Asymptotic behavior of integral $\int_1^\infty \frac{e^{-xt}}{\sqrt{1+t^2}}dt$ as $x \to 0$

You may prove that $$ \lim_{x\to 0^+}\frac{\int_{1}^{+\infty}\frac{e^{-xt}}{\sqrt{1+t^2}}\,dt}{-\log x}=1 \tag{1}$$ by proving that: $$ \lim_{x\to 0^+}\frac{\frac{d}{dx}\int_{1}^{+\infty}\frac{e^{-xt}}{\sqrt{1+t^2}}\,dt}{-1/x}=\lim_{x\to 0^+}\int_{1}^{+\infty}\frac{xt e^{-xt}}{\sqrt{1+t^2}}\,dt = 1.\tag{2} $$ The last integral equals: $$ \int_{x}^{+\infty}\frac{t}{\sqrt{x^2+t^2}}\cdot e^{-t}\,dt\tag{3}$$ hence $(2)$ (then $(1)$) follows from the dominated convergence theorem.
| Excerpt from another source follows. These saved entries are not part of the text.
First-principles data

Q: What does r²SCAN with spin-orbit coupling, by independent particles and with the shift to HSE06's gap, at long wavelengths give for Cd17Ge2Te17 [Pmm2] (gap: HSE06, wavelength: 589, thickness: 500)?
A: The static refractive index (independent-particle approximation with spin-orbit coupling) is 2.87 and the static-limit birefringence Δn(0) at the independent-particle level (SOC included) is 0.063.

Q: What does r2SCAN give for Mn5Co6Ge [Immm]?
A: The D_calc is 8.46 g/cc, the energy relative to competing phases is 45 meV atom⁻¹, the cohesive energy is 4.19 eV atom⁻¹ and the DOS(E_F) is 0.52 per eV per atom.

Q: What does r2SCAN give for SnMgO2F2 [Pmma]?
A: The G-modulus is 71 GPa and the Young's modulus is 182 GPa.

Task: estimate the r²SCAN+DMFT at 600 K with a U on the anions, paramagnetic, at long wavelengths result for Ni2O3 [R-3] (double counting: following, bands: r2scan, kelvin: 600, wavelength: 633).
Answer: long-wavelength refractive index from DMFT 3.11

Q: What does phonons at Γ and the response to a field (r²SCAN+U) give for the mercury tungsten oxide Hg3WO4 [C2/c] (temperature: 600, bands: hse06, carriers: holes, doping: 19)?
A: The AMSET input static dielectric constant ε_0 is 23.0 and the effective polar phonon energy is 27 meV.

Q: What does r2SCAN give for rock-salt indium(III) phosphide [Fm-3m]?
A: The heat of formation is -0.10 eV atom⁻¹.
Measurements on InP (F-43m) find a formation enthalpy of -0.46 eV/atom (298 K).

Q: What does r²SCAN+rVV10 give for Cd2Se3S [Pc]?
A: The κ_ph,a (300 K, r2SCAN BTE) is 1.58 W/(m·K), the κ_L along b at room temperature (r2SCAN, phonon BTE) is 1.56 W/(m·K), the c-axis phonon thermal conductivity κ_ph at room temperature (Boltzmann transport equation, r²SCAN meta-GGA) is 1.63 W/(m·K), the MFP below which phonons contribute 50% of κ_lat at room temperature (r²SCAN, BTE) is 28.6 nm, the isotope-pure κ_ph at room temperature, averaged over directions (BTE, r2SCAN) is 1.60 W/(m·K) and the four-phonon contribution to the total scattering rate of heat-carrying phonons at room temperature (BTE, r2SCAN) is 12.1 %.

Task: estimate the HSE06 result for Re2SiO6 [P-31m] (temperature: 300).
Answer: lattice thermal conductivity along the most conductive direction at room temperature from the Boltzmann transport equation with HSE06 67.97 W/(m·K), average isotopically pure lattice thermal conductivity at room temperature (BTE, HSE06) 65.65 W/(m·K), 4-phonon scattering normalised by total scattering for heat-transporting modes at room temperature (phonon Boltzmann equation, HSE06 hybrid DFT) 0.8 %, thermal-conductivity-weighted median phonon mean free path at room temperature from HSE06 BTE calculations 218.9 nm, phonon thermal conductivity along a at room temperature from the BTE with HSE06 force constants 67.97 W/(m·K) and κ_lat along the b axis at room temperature from the phonon Boltzmann equation in HSE06 67.97 W/(m·K)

$\newcommand{\bbx}[1]{\,\bbox[8px,border:1px groove navy]{\displaystyle{#1}}\,} \newcommand{\braces}[1]{\left\lbrace\,{#1}\,\right\rbrace} \newcommand{\bracks}[1]{\left\lbrack\,{#1}\,\right\rbrack} \newcommand{\dd}{\mathrm{d}} \newcommand{\ds}[1]{\displaystyle{#1}} \newcommand{\expo}[1]{\,\mathrm{e}^{#1}\,} \newcommand{\ic}{\mathrm{i}} \newcommand{\mc}[1]{\mathcal{#1}} \newcommand{\mrm}[1]{\mathrm{#1}} \newcommand{\pars}[1]{\left(\,{#1}\,\right)} \newcommand{\partiald}[3][]{\frac{\partial^{#1} #2}{\partial #3^{#1}}} \newcommand{\root}[2][]{\,\sqrt[#1]{\,{#2}\,}\,} \newcommand{\totald}[3][]{\frac{\mathrm{d}^{#1} #2}{\mathrm{d} #3^{#1}}} \newcommand{\verts}[1]{\left\vert\,{#1}\,\right\vert}$ \begin{align} &\left.\int_{1}^{\infty}{\expo{-xt} \over \root{1 + t^{2}}}\,\dd t\, \right\vert_{\ x\ >\ 0} = \int_{1}^{\infty}{\expo{-xt} \over t}\,\dd t + \int_{1}^{\infty}\expo{-xt}\pars{{1 \over \root{1 + t^{2}}} - {1 \over t}} \,\dd t \\[5mm] & = x\int_{1}^{\infty}\ln\pars{t}\expo{-xt}\,\dd t - \int_{1}^{\infty}{\expo{-xt} \over t\root{1 + t^{2}}\pars{\root{1 + t^{2}} + t}} \,\dd t \\[1cm] & = -\ln\pars{x}\expo{-x} \\[5mm] & + \int_{x}^{\infty}\ln\pars{t}\expo{-t}\,\dd t + \int_{1}^{\infty}\ln\pars{t}\expo{-t}\,\dd t - \int_{1}^{\infty}{\expo{-xt} \over t\root{1 + t^{2}}\pars{\root{1 + t^{2}} + t}} \,\dd t \end{align} The 'remaining' integrals are finite as $\ds{x \to 0^{+}}$ such that $$\bbx{\ds{% \int_{1}^{\infty}{\expo{-xt} \over \root{1 + t^{2}}}\,\dd t \sim -\ln\pars{x} \quad\mbox{as}\ x \to 0^{+}}} $$